February 5th, 2008 | by | old season

Feb
05

I’ve taken a longer break than anticipated, mainly due to the fact that I was lazy, and was considering instituting a fixed routine of blogging every Tuesday evening. Tuesday’s aren’t especially good days, however, so I am still undecided.

Tuesdays might be better in general than any day on which you choose to take the ferry to Robben Island, where Nelson Mandela and many other luminaries of the revolution were incarcerated. IOL reports today that, as part of the “New Visitor Experience” programme, visitors would be shackled during the trip, to give them a better idea of what the prisoners felt like on the way over.

Wait… Just let me collect my wits…

Nope. No luck. Every time I read this, I expect that on some level I will see that it is not the most astoundingly bad idea I’ve heard this year. Unfortunately, it is, on a great many levels.

Firstly, would you want to set out on the ocean off The Cape of Storms in handcuffs? Handcuffed people have died in swimming pools, let alone the Atlantic Ocean!

Ms Shalo Mbatha, spokesperson for the Robben Island Museum, assures us that visitors will not be shackled directly to the boat, and that it will be done safely and only by choice. What, specifically, would the visitors be shackled to? A lifeboat? A 16 ton weight on the deck of the boat? How could it possibly be safe to set out to sea in handcuffs?
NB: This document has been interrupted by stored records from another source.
DFT results

compound	symmetry	theory	electron effective mass [m_e]
PtZrS4	P2/m	GLLB-SC	0.45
Computed values

Li2CaThCl8 (P-1)
functional: r²SCAN+rVV10
number of electrons in occupied 6d states per Th atom: 2.0
number of electrons in occupied 5f states per Th atom: 0.6
centre of gravity of the occupied Th 5f states with respect to the top of the valence band: -1.12 eV
number of electrons in occupied 3p states per Cl atom: 5.6
centre of gravity of the occupied Cl 3p states with respect to the top of the valence band: -1.28 eV

SnNb2Te4 (P21/c)
functional: r²SCAN+rVV10
number of electrons in occupied 5s states per Sn atom: 1.4
centroid of the occupied Sn 5s PDOS (E_F = 0): -8.16 eV
number of electrons in occupied 5p states per Sn atom: 2.5
number of electrons in occupied 4d states per Nb atom: 4.4
centroid of the occupied Nb 4d PDOS (E_F = 0): -2.69 eV
number of electrons in occupied 5s states per Te atom: 1.8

Compound; Symmetry; System; Functional; Remark; Result; experimental value
vanadium tantalum carbide VTaC2; P4/mmm, No. 123; -; PBE; without LO-TO splitting; top zone-centre optical mode 673 cm^-1; -
indium gallium phosphide InGaP2; P3m1, No. 156; -; revTPSS; -; cell volume per atom 23 Å³ per atom; -
SnZn4SiO8; I-4, No. 82; -; rigid-ion Morse (force field); -; cell volume per atom 12 Å³ per atom; -
Hg5Se2Te3; R3m, No. 160; -; PBE; -; "ρ 7.436 g/cc; average nearest-neighbor distance ⟨dNN⟩ 2.791 Å; a-axis length 4.603 Å; cell parameter along the c axis 56.35 Å; average distance from the Hg site to its 4 nearest neighbors 2.820 Å"; -
Ti2Li4SiGeO10; P-4m2, No. 115; (001) in-plane biaxial strain of +3.6%; mBJ; -; calculated direct band gap 4.659 eV; -
Zn4SSe3; Cm; -; PBEsol; -; average distance from the Zn site to its 4 nearest neighbors 2.411 Å; -
strontium iridium oxide Sr2IrO4; I4/mmm, No. 139; at a pressure of 3 GPa; LDA; -; cell volume per atom 13 Å³ per atom; Sr2IrO4 (I41/acd) at ambient pressure: volume = 13.89 Å³/atom (diffraction)
PdPtSe2S2; -; freestanding sheet, uniaxial strain εxx = +1.5%, x ∥ shortest lattice vector; PW91; doubtful; IP 5.8 eV; -
Nb2RuPt intermetallic; P4/mmm, No. 123; -; PBEsol; -; heat of formation -0.4 eV/atom; -
Sn4Se5S3; Cm; -; LDA; doubtful: it includes the strain energy of another functional's geometry; heat of formation -0.4 eV/atom; -
Sn4GeSi3; Pmm2; -2.4% biaxial strain in the (010) plane; PBE; -; cell volume per atom 27 Å³ per atom; -
Ge5Si11; Pm, No. 6; (010) in-plane biaxial strain of +1%; PET-OMAD-S (machine-learned potential); -; "energy relative to the unstrained structure 2.309 meV atom⁻¹; mean in-plane stress (negative in compression) 1.734 GPa"; -
MoRu3 intermetallic; P6_3/mmc, No. 194; -; PBE; -; cell volume per atom 14 Å³ per atom; -
double perovskite WMgSr2O6; I4/m, No. 87; (001) in-plane biaxial strain of +1%; PBE; -; strain along the (001) plane normal -0.738 %; -
beryllium mercury zinc telluride BeHgZn2Te4; Pm, No. 6; (001) in-plane biaxial strain of +3%; PBEsol; -; "maximum first-shell Hg–neighbour separation r_max 2.808 Å; strain along the (001) plane normal -2.247 %"; -
barium aluminum zirconium oxide BaAl2ZrO6; P2_1/m, No. 11; -; PBE; doubtful: it includes the strain energy of another functional's geometry; heat of formation -2.9 eV/atom; -
Sr3O2Se; P-3m1, No. 164; constrained to the Sr3O2S lattice; GW (G0W0@LDA); -; calculated band-gap energy 2.8 eV; -
lithium lead iodide LiPbI3; Pm-3m, No. 221; -; r2SCAN; -; electron effective mass 0.18 m0; -
NiFe2 intermetallic; Fm-3m, No. 225; -; PBEsol; -; heat of formation 0.5 eV/atom; -
YEuSi4N7; P6_3mc, No. 186; -; PBE+U; -; "a-axis length 6.050 Å; cell parameter along the c axis 9.877 Å"; a = 6.012, c = 9.787 Å (powder X-ray diffraction)
lutetium aluminum oxide LuAlO3; R3c, No. 161; (0001) in-plane biaxial strain of +1.6%; LDA; -; electron effective mass 0.39 m0; -
vanadium ruthenium iridium oxide VRu2IrO8; Imm2, No. 44; at a pressure of 10 GPa; AM05+U; -; calculated band-gap energy 0.0 eV; -
LaTiO2S; P4/mmm; -; PBE; without LO-TO splitting; top zone-centre optical mode 437 cm^-1; -
alpha-MgCl2; -; at a pressure of 2 GPa; MACE-MPA-0+D3(BJ) (machine-learned potential); -; lowest zone-center optical phonon frequency (negative if imaginary) 163.3 cm^-1; -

DFT-r2SCAN gives V_{O}[0] (site 2 of 2) in 4H-CrBaO3 (calculated in a cell of 40 atoms) (remark: not the ground state) a near-Fermi-level density of states (DOS, window half-width ≈ 0.4 eV) of 0.410 states/eV per atom, a spin polarization near the Fermi level of 100 %, a net spin magnetisation per cell of 18 μ_B and a largest on-site spin moment of 2.365 μ_B.
r2SCAN+D3(BJ) predicts that intermetallic Ag6GaAl [No. 123] has a near-Fermi-level density of states (DOS, window half-width ≈ 0.4 eV) of 0.274 states/eV per atom.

TiCo2CuAlGa in Pmm2, Pmm2 ordering, 50% unlike pairs by LDA -> density of states within about 0.4 eV of the Fermi level 0.587 states/eV per atom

{"compound": "ZnF2 adsorbed on W(110)", "method": "rev-vdW-DF2", "remark": "this method missed its lab check on binding energies; an adsorbate has partly split; some starts fell apart, so it may be short-lived", "harmonic free energy of adsorption at 10 Pa and 200 °C [eV]": -1.58, "harmonic free energy of adsorption at 10 Pa and 300 °C [eV]": -1.36, "harmonic free energy of adsorption at 10 Pa and 400 °C [eV]": -1.15}
{"compound": "the reaction Rh(EtCp)(CO)2(g) → Rh(s) + 19/20 cyclo[C(CHCH3)CHCHCHCH](g) + 2 CO(g) + 7/20 CH4(g)", "method": "RPBE//rev-vdW-DF2", "remark": "this method missed its lab check, putting depositions too far uphill", "ZPE-uncorrected reaction energy (electronic energies only) [eV]": 1.94, "Gibbs free energy change at 200 °C for gaseous reactants and products each at 1 bar [eV]": 0.13, "Gibbs free energy change at 300 °C for gaseous reactants and products each at 1 bar [eV]": -0.21, "Gibbs free energy change at 400 °C for gaseous reactants and products each at 1 bar [eV]": -0.55}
Computed values

DFT (PBEsol) run on ordered Zr0.5Ti0.5C in Pmmn, No. 59, (010) face, 4.5 Å thin film finished: E_surf = 1.8 J/m2
PET-OMAD-S (machine-learned potential) run on RhPb2 in I4/mcm, (101) surface, 8.8 Å film finished: E_surf = 0.7 J/m2
PET-MAD-S 1.6 (machine-learned potential) run on Zr3Si in P42/n, (100) surface, 10.9 Å film finished: E_surf = 2.0 J/m2
DFT (PBE) run on scheelite-type CaSeO4, (001) face, 11.6 Å thin film finished: E_surf = 0.3 J/m2
SevenNet-l3i5 (machine-learned potential) run on TaAsP in P2/m, No. 10, (001) face, 12.0 Å thin film finished: E_surf = 2.0 J/m2
DFT (PBEsol) run on NiCoGeSi in Pmc21, No. 26, (010) face, 11.6 Å thin film finished: E_surf = 2.2 J/m2
DFT-LDA run on δ-WN, (11-20) face, 10.0 Å thin film (remark: doubtful: it includes the strain energy of another functional's geometry) finished: E_surf = 2.3 J/m2
DFT (PBE) run on CuAuSb2 in P-3m1, No. 164, (10-10) face, 14.9 Å thin film (remark: doubtful: it includes the strain energy of another functional's geometry) finished: E_surf = 0.3 J/m2
PET-MAD-S 1.6 (machine-learned potential) run on FeB-type HfSi in Pnma, No. 62, (001) face, 15.6 Å thin film finished: E_surf = 2.4 J/m2
WC run on Mo2W in Fmmm, No. 69, (001) face, 6.7 Å thin film (remark: doubtful: it includes the strain energy of another functional's geometry) finished: E_surf = 3.2 J/m2
DFT (PBE) run on Mo3CrN4 in P-6m2, (11-20) surface, 4.2 Å film (remark: doubtful) finished: E_surf = 2.2 J/m2
r2SCAN meta-GGA run on NiZnSe2 in R-3m, (11-20) surface, 5.4 Å film finished: E_surf = 0.7 J/m2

DFT results

| Compound | Symmetry | Case | Theory | Remark | Result | experimental value |
|---|---|---|---|---|---|---|
| LaLuTa2O8 | C2, #5 | - | DFT (PBEsol) | - | mean atomic volume 12.6 Å³/atom | - |
| VCo3Ga4 | P4/mmm, #123 | - | DFT (PBEsol) | - | formation enthalpy -0.29 eV atom⁻¹ | - |
| YPd2Al3 | P6/mmm, #191 | - | vdW-DF3-opt2 | - | calculated VBM–CBM gap 0.00 eV | - |
| ordered Sr0.5Ca0.5I2 | P2/m, #10 | -2% (100) biaxial strain | rVV10 | without LO-TO splitting | maximum zone-center phonon frequency (no LO-TO splitting) 194 cm⁻¹ | - |
| A15 W | - | -0.75% (001) biaxial strain | AM05 | - | mean atomic volume 15.5 Å³/atom | unstrained W (Pm-3n): volume 16.42 Å³/atom (diffraction) |
| 2H-MoTe2 | P63/mmc | +2% biaxial strain in the (0001) plane | rev-vdW-DF2 | - | energy relative to the unstrained structure 8.479 meV/atom; avg. in-plane stress (+ = tension) 2.806 GPa | - |
| ordered GaAs0.2Sb0.8 | Cm, #8 | - | M08-HX | - | calculated VBM–CBM gap 3.03 eV | GaAs0.2Sb0.8 (alloy, F-43m): band gap 0.68 eV (polycrystal, 300 K, optical) |
| ZrNi2Cu | I4/mmm | - | HSE06 hybrid DFT | - | mean atomic volume 13.3 Å³/atom | - |
| Mo5WH6 | P-62m, #189 | - | RPA@r2SCAN | - | ΔE_mix vs. P63/mmc WH and P63/mmc MoH 9.594 meV/atom | - |
| TeS | P1, #1 | -1% (001) biaxial strain | DFT (PBEsol) | - | distance from tellurium to the furthest atom in its first coordination sphere 2.568 angstrom; lattice strain perpendicular to the (001) planes 0.643 % | - |
| Al5C3N | P6_3mc, #186 | +1.5% (10-10) biaxial strain | r2SCAN meta-GGA | - | c lattice constant 22.01 angstrom; theoretical density 2.956 g/cm3; average nearest-neighbour interatomic distance 1.934 angstrom; shortest Al–neighbor distance in the first coordination shell 1.858 angstrom; distance from aluminum to the furthest atom in its first coordination sphere 2.175 angstrom; lattice strain perpendicular to the (10-10) planes -0.739 % | unstrained Al5C3N (E9_4 type, P63mc): a = 3.29, c = 21.64 Å; unstrained Al5C3N (P63mc): density 3.039 g/cm³ (X-ray density, X-ray diffraction) |
| Hf2CSb | R-3m | on the lattice of Ti2CSb | DFT (PBEsol) | - | room-temperature resistivity 20.1 μΩ·cm | - |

Calculated properties

rVV10 gives cubic Ni3Sb (space group Pm-3m, #221) an average volume per atom of 13.3 A^3/atom. Experimentally, Ni3Sb (Pmmn) has a volume of 13.02 Å³/atom (diffraction). MS1 predicts that LaAlSi (space group P-6m2) has an average volume per atom of 22.9 A^3/atom. r2SCAN gives HfTi2Zn (space group P4/mmm) an average volume per atom of 17.7 A^3/atom. r2SCAN gives GeSi5N8 (space group F-43m) (at 4 GPa) an average volume per atom of 8.4 A^3/atom.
First-principles data

r2SCAN gives MgNiGe (100) in Pnma, #62 (terminated by a half-occupied layer of Mg over Ni, Ge, Ge, Ni, 2 Mg and Ni) a work function φ of 3.3 eV. r2SCAN+rVV10 gives CuMnTe4 (100) in P2/m, #10 (terminated by Te over Te and CuMn) a perpendicular relaxation of the outermost tellurium atoms away from the slab's central plane of 0.07 Å. r2SCAN predicts that FeCoSn4 (110) in I422, #97 (terminated by Sn over FeCo) has a work function φ of 4.4 eV. r2SCAN gives CaCu2Ge2 (103) in I4/mmm, #139 (terminated by Cu over Ge) a surface energy σ of 0.9 J m⁻².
DFT results

formula; symmetry; case; method; atomic volume [A^3/atom]
Ti4MoWC4 (titanium molybdenum tungsten carbide); Pm, No. 6; -1.5% equibiaxial strain in (001); r²SCAN; 11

r2SCAN gives MgCu₂In₂S₅(010) surface (Cm) (5.9 Å film) a surface formation energy of 0.66 J m⁻².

DFT results

formula, space group, case, functional, remark, surface energy per unit area [J/m²]
orthorhombic Sc3Ni3Ga(114), Cmcm, spin-restricted, r2SCAN, -, 1.56
orthorhombic HfVW(031), Imma, -, r2SCAN, -, 2.88
Ni2Ga, P63/mmc, "(11-22) surface, no spin", r2SCAN, -, 2.02
orthorhombic Ca2NiAlO5(101), Ima2, -, r2SCAN, -, 1.41
monoclinic MnNiSi2(10-1), P2_1, -, r2SCAN, -, 1.65
hexagonal LaNi4Ga(21-31), P-6m2, spin-restricted, r2SCAN, -, 1.65
monoclinic BaAs2(010), Pc, -, r2SCAN, -, 0.53
rhombohedral Li2Ta4O11(11-20), R-3c, -, r2SCAN, -, 1.10
monoclinic Mg2Ge2As3P(210), C2, -, r2SCAN, -, 0.73
Ag2HgTeBr2, Cmc21, (010) surface, r2SCAN, perhaps lowered by a distortion, 0.12
Sr3As4, Fdd2, (100) surface, r2SCAN, perhaps lowered by a distortion, 0.56
Li5Hf3Se8, R-3m, (02-21) surface, r2SCAN+rVV10, -, 0.73
gamma-orthorhombic elemental boron(112), -, -, r2SCAN, -, 2.42
orthorhombic HfCoSi(112), Pnma, -, r2SCAN, -, 2.33
Sc5Se2, C2/c, (201) surface, r2SCAN, -, 1.10
orthorhombic BaCuScS3(130), Cmcm, -, r2SCAN, -, 0.46
monoclinic Y2Ir2Ge(101), C2/c, -, r2SCAN, -, 1.33
Y2Se3, Fddd, (012) surface, r2SCAN+rVV10, -, 0.74
chalcopyrite ZnSnP2, I-42d, (001) surface, r2SCAN+rVV10, may be polar, 1.20
tetragonal Ba3Gd2O7(110), I4/mmm, -, r2SCAN, -, 0.58
Hf2Zn, I4/mmm, (001) surface, r2SCAN, -, 1.77
Hf7SiO16, P1, (01-1) surface, r2SCAN, -, 1.26
rhombohedral LiFeAlH6(2-1-13), R3, spin-restricted, r2SCAN, -, 0.44
NaCaP, P-62m, (11-21) surface, r2SCAN, may be polar, 0.73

The boats themselves don’t have a great record either. In January, trips were cancelled because the boat had broken down. In the same week, two senior officials were suspended for “financial irregularities”. At the launch of the new, 26 Million Rand boat, 1 year late, on 31 January of this year, it was found to leak and had to be removed from the water for repairs. Granted, this is not an unusual occurrence for new vessels, but it still doesn’t inspire me to hog tie myself before going aboard a boat run by an organisation that ran at a loss of R25 Million during the 2006/2007 financial year!

On a more human level, however, we should be asking ourselves, as South Africans, what this New Visitor Experience could possibly lend to our nation. Are we discovering our history, or taking part in some bizarre passion play in our cargo-cult holocaust? Does a first-person re-enactment of the plight of Nelson Mandela amplify his undeniable greatness as a person, or does it just amplify in me a festering resentment of his oppressors and (if I happened to be black) of white people? Is this helping to build a nation, or are we symbolically chaining ourselves to the inequities of the past when we chain ourselves to the Robben Island ferry?

I feel a great solidarity with the victims of apartheid. In a recent reply to a comment, I lamented the use of the K-word on my fellow South Africans, because of the immediate and unjustified emotional pain that it inflicts. If you, however, choose to inflict the painful memory of apartheid on yourself unnecessarily, sympathy becomes far more difficult to motivate. It is far easier to sell people tickets that enable them to arrive on Robben Island in shackles that it is to sell them tickets that enable them to walk out of the Victor Verster Prison and embark on a path of reconciliation so profound and sincere that it formed the foundation of our modern, reborn nation.